Multi-marginal Optimal Transport (mOT), a generalization of OT, aims at minimizing the integral of a cost function with respect to a distribution with some prescribed marginals. In this paper, we consider an entropic version of mOT with a tree-structured quadratic cost, i.e., a function that can be written as a sum of pairwise cost functions between the nodes of a tree. To address this problem, we develop Tree-based Diffusion Schr\"odinger Bridge (TreeDSB), an extension of the Diffusion Schr\"odinger Bridge (DSB) algorithm. TreeDSB corresponds to a dynamic and continuous state-space counterpart of the multimarginal Sinkhorn algorithm. A notable use case of our methodology is to compute Wasserstein barycenters which can be recast as the solution of a mOT problem on a star-shaped tree. We demonstrate that our methodology can be applied in high-dimensional settings such as image interpolation and Bayesian fusion.

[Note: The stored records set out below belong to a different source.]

ML estimates (not first-principles results).

N2H6O2 (P212121, orthorhombic) was studied in ML-r²SCAN+rVV10, where its estimated VBM–CBM gap equals 5.28 eV.
Within ML-r²SCAN+U, Na5Zn2FeF12 (P-1, triclinic) (remark: without LO-TO splitting) is found to have a highest Γ-point phonon frequency of 541 1/cm.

Approximate values from a learned model (not simulated directly)

Crystal, Space group, Method, Electronic polarizability [Å³ per formula unit]
Ra3Zr2S7, I4/mmm, ML-HSE06, 50.4
Be6VCu3O7F4, Pmna, ML-HSE06, 20.4
CuAlP2Se6, R3, ML-r²SCAN and r²SCAN+rVV10, 37.3
calcium tin oxide (CaSn2O5), Cmcm, ML-HSE06, 12.0
Y2NbSbO8, P3, ML-r2SCAN, 18.9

翻译：多边缘最优传输（mOT）作为最优传输（OT）的推广，旨在最小化代价函数关于具有指定边缘分布的积分。本文针对具有树结构二次代价函数（即可表示为树节点间成对代价函数之和）的熵正则化mOT问题展开研究。为此，我们提出了树基扩散薛定谔桥（TreeDSB）算法，这是扩散薛定谔桥（DSB）算法的扩展。TreeDSB对应多边缘Sinkhorn算法的动态连续状态空间版本。该方法的重要应用场景之一是计算Wasserstein重心，该问题可转化为星型树结构上的mOT问题求解。实验证明，该方法可有效应用于高维场景，如图像插值与贝叶斯融合。